Anhydrous tungstate, a complete solid solution exists between ferberite and hübnerite.
Specific gravity: 7.51
Hardness: 4 to 4½
Streak: Black to brownish-black
Solubility: Easily fusible. Slowly decomposed by hot concentrated sulphuric or hydrochloric acid. Decomposed by aqua regia with the separation of tungstic oxide.
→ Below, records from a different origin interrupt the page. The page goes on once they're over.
We ran HSEsol on K7Ba8Nb8(SH)S31 (space group P1, No. 1) and found that its calculated energy gap is 2.79 eV.

We ran HSE06 on CaHg2O2 (space group R-3m, No. 166) and found that its calculated energy gap is 2.22 eV.

We ran r2SCAN on GdLu7Mo12O48 (space group P1, No. 1) and found that its calculated energy gap is 4.39 eV.

When SrB2O2S2 (space group Pbcn, No. 60) is calculated with HSE06, the calculated energy gap is 5.06 eV.

When Ca2BeP2 (space group Ibam, No. 72) is calculated with HSE06, the calculated energy gap is 1.50 eV.

We ran DD-r2SCANH with spin-orbit coupling on Y3CuSiSe7 (space group P63, No. 173) and found that its calculated energy gap is 2.52 eV.

We ran HSE06 on gadolinium orthoaluminate (GdAlO3) (space group R-3c, No. 167) and found that its calculated energy gap is 6.57 eV. In the lab, GdAlO3 (Pnma) shows an optical gap of 7.08 eV (host exciton energy).

When HfNi2Cu4Ga6 (space group Immm) is calculated with PBEsol, the calculated energy gap is 0.00 eV.

When LiGaSe2 (space group I-42d) is calculated with HSE06, the calculated energy gap is 3.24 eV. As measured, it has a band gap of 3.4 eV (powder, optical band gap).

When potassium trithiostannate (K2SnS3) (space group P-1, No. 2) is calculated with PBEsol, the calculated energy gap is 2.22 eV.

We ran DD-r2SCANH with spin-orbit coupling on LiSr3AlAs2Se2 (space group P2/m, No. 10) and found that its calculated energy gap is 1.96 eV.

We ran r2SCAN on V4Au2C3 (space group R-3m, No. 166) and found that its calculated energy gap is 0.00 eV.

When neodymium oxytungstate (Nd2WO6) (space group I41/acd, No. 142) is calculated with HSE06 (remark: 4f levels left out), the calculated energy gap is 4.43 eV.

We ran HSE06 on Cs3Ir2H9 (space group R-3c, No. 167) and found that its calculated energy gap is 3.64 eV.

We ran HSE06 on ordered Ba3.5Sr0.5Pb3TiO12 (space group R3, No. 146) and found that its calculated energy gap is 1.64 eV.

When Mg3S3Cl4 (space group Cm, No. 8) is calculated with HSE06, the calculated energy gap is 2.74 eV.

Common impurities: Nb,Ta,Sc,Sn
Ferberite occurs in hydrothermal veins, medium temperature metamorphic rocks and
granitic pegmatites immediately
associated with granitic intrusive rocks; it also occurs in alluvial
and residual deposits.
In high temperature (hypothermal) hydrothermal veins it is associated with cassiterite, arsenopyrite, apatite, tourmaline, topaz, fluorite, specular hematite, molybdenite and bismuth. In moderate temperature (mesothermal) veins it is associated with cassiterite and sulphides, scheelite, bismuthinite and siderite (Dana).
At Rumsby's mine, New South Wales, Australia, ferberite is the main ore mineral, associated with a granite intrusion, and it is commmonly intergrown with bismuth, arsenopyrite and fluorite. Some ferberite has altered to secondary scheelite. AJM 18.2.26
At Long Hill, Haddam, Middlesex county, Connecticut, USA, ferberite pseudomorphs after scheelite have been found (KL p215).